The lawyer who represented the defendant in what became the first conviction for ‘failure to prevent bribery’ has said it is ‘unfortunate’ that a deferred prosecution agreement (DPA) was not offered and that a larger company may have been given more preferential treatment.

Giving evidence to the House of Lords’ Bribery Act 2010 Committee, Iskander Fernandez, partner at commercial law firm BLM, said the hope was for the Crown Prosecution Service (CPS) to ‘invite the company [Skansen Interiors] into a DPA’ but that the CPS then decided against it. Fernandez said initial discussions with the prosecution counsel suggested a DPA could be secured but that the CPS then ‘bizarrely’ decided this would not be in the public interest.

London-based Skansen Interiors was convicted earlier this year under the ‘failure to prevent’ law. The law, created by section 7 of the act, stipulates that a business commits a criminal offence unless it can show that it has adequate procedures to prevent bribery.

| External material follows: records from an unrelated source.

Crystal record: Rb2PbSe2O8 (R-3m)

Rb2PbSe2O8 was modelled from K2PbS2O8 (R-3m) by replacing S by Se, then replacing K by Rb.

Our DFT code relaxed the cell in r2SCAN, with our DFT code's soft PAW datasets, plane waves to 500 eV, Gaussian smearing of 0.02 eV. That geometry also served for the hybrid HSE06 (our DFT code). A copy was also relaxed with PBEsol (our DFT code) and the machine-learned potential MACE-MPA-0.

Computing times, on virtual CPUs of a shared AMD EPYC server
Method | k-points | One run
r2SCAN (our DFT code) | 5×5×5 | 36 s on 1 CPU
PBEsol (our DFT code) | 5×5×5 | 31 s on 1 CPU
r2SCAN (our DFT code, second run) | 5×5×5 | 36 s on 2 CPUs
r2SCAN-L (VASP) | 5×5×5 | not given
HSE06 (our DFT code) | 3×3×3 | 35 s on 1 CPU
DSH (our DFT code) | 3×3×3 | 47 s on 1 CPU
HSE06+BSE (VASP) | 5×5×5 | not given
MACE-MPA-0 | n/a | under 1 s on 1 CPU
One run is the wall time to compute the 13-atom cell from scratch, at fixed geometry with those k-points, plus any analysis of its bands, orbitals and charges, which differs between methods. One run of DSH (our DFT code) leaves out the run for its permittivity. The time of a method with +BSE in its name includes its semilocal bands and screening, but not the run whose gap it borrows.

Spin-orbit coupling is left out of the properties listed below, though the crystal holds Pb.

data_Rb2PbSe2O8
_symmetry_space_group_name_H-M 'R-3m'
_symmetry_Int_Tables_number 166
_cell_length_a 5.783
_cell_length_b 5.783
_cell_length_c 21.987
_cell_angle_alpha 90
_cell_angle_beta 90
_cell_angle_gamma 120
loop_
_atom_site_label
_atom_site_fract_x
_atom_site_fract_y
_atom_site_fract_z
O1 0 0 0.3232
O2 0.1778 0.3555 0.0896
Se1 0 0 0.3975
Rb1 0 0 0.1989
Pb1 0 0 0

Pb has 6 O at 2.66 Å.

Property | r2SCAN | HSE06 | PBEsol | MACE-MPA-0
Band gap (eV) | 4.29 | 5.27 | 3.49 | n/a
Formation energy (eV/atom) | −1.333 | n/a | −1.260 | −1.360
Volume per atom (Å³) | 16.33 | n/a | 16.20 | 17.57
Bulk modulus (GPa) | n/a | n/a | 39 | 29
Harmonic-mean electron mass (m_e) | 0.597 | n/a | 0.605 | n/a
Harmonic-mean hole mass (m_e) | 2.79 | n/a | 2.77 | n/a
Mean electronic permittivity | 3.07 | n/a | 3.31 | n/a
Shear modulus (GPa) | n/a | n/a | 17 | 14

In r2SCAN the gap is indirect; the valence edge is mainly O p. The hybrid DSH in our DFT code disagrees on the band gap, giving 7.16 eV. Excitons were added by the Bethe-Salpeter equation (HSE06+BSE, in VASP), on r2SCAN bands moved rigidly to the gap of HSE06. In tests, such excitons' binding energies lay 10 to 90% above those of published calculations. The ions are held still. In a polar crystal their screening weakens the real binding, at times severalfold if it is well under 1 eV. The equation's k-mesh and limited bands can put its refractive index 5% off, or 10% near the absorption edge. HSE06's gap is often 1 to 3 eV too narrow in a wide-gap crystal, and about 1 eV in a thin film, which puts the excitons too low by as much, and an index up to 15% too high. In HSE06+BSE, the lowest direct exciton's binding energy is 1.81 eV, the lowest bright exciton's energy is 3.90 eV and the mean refractive index at 589 nm is 1.90. The binding energy counts from the smallest direct gap, and that exciton is bright.

At 0 K, r2SCAN finds a vibration that is very soft or unstable.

The CPS, which brought the charges against the company and senior executives, claimed Skansen’s managing director at the time, Stephen Banks, bribed a project manager at a property company to award it refurbishment contracts worth £6 million. Banks pleaded guilty to three offences, while Graham Deakin, a former project manager at the property company, pleaded guilty to two offences.

Banks was sentenced to 12 months’ imprisonment and was disqualified as a director for six years and Deakin was sentenced to 20 months’ imprisonment and was disqualified as a director for seven years at Southwark Crown Court in April.

The company, which is dormant, was given an absolute discharge – meaning a conviction will not be registered on its record.

Fernandez told the committee that the decision to press for a conviction ‘gave a peculiar message that was not supported by previous DPAs’. He added that one of the legal arguments raised was: ‘Had it [Skansen] been a larger company there is very little doubt it would have been given the opportunity to negotiate [to enter into a DPA].’

He added: ’There is little sense why prosecution proceeded. One reason that has been suggested was to send a message that this behaviour of this type of behaviour is not to be tolerated. That is the case but that could still have been done through a DPA.’

However, Fernandez said the case should not be used as a ‘yardstick’ with which to measure the success of the act.

Asked what companies can do to ensure they have the right procedures in place Fernandez said it is crucial companies have a ‘bespoke’ policy in place. ‘A corporate needs to look at the risks it faces and any risks in its corporate structure,’ Fernandez said, adding that any procedure needs to cover off any red flags. ‘You need a bespoke policy, you can’t just pull of a blanket policy from the internet. It could end up being a company’s downfall if it is determined that the policy is not sufficient,’ he added.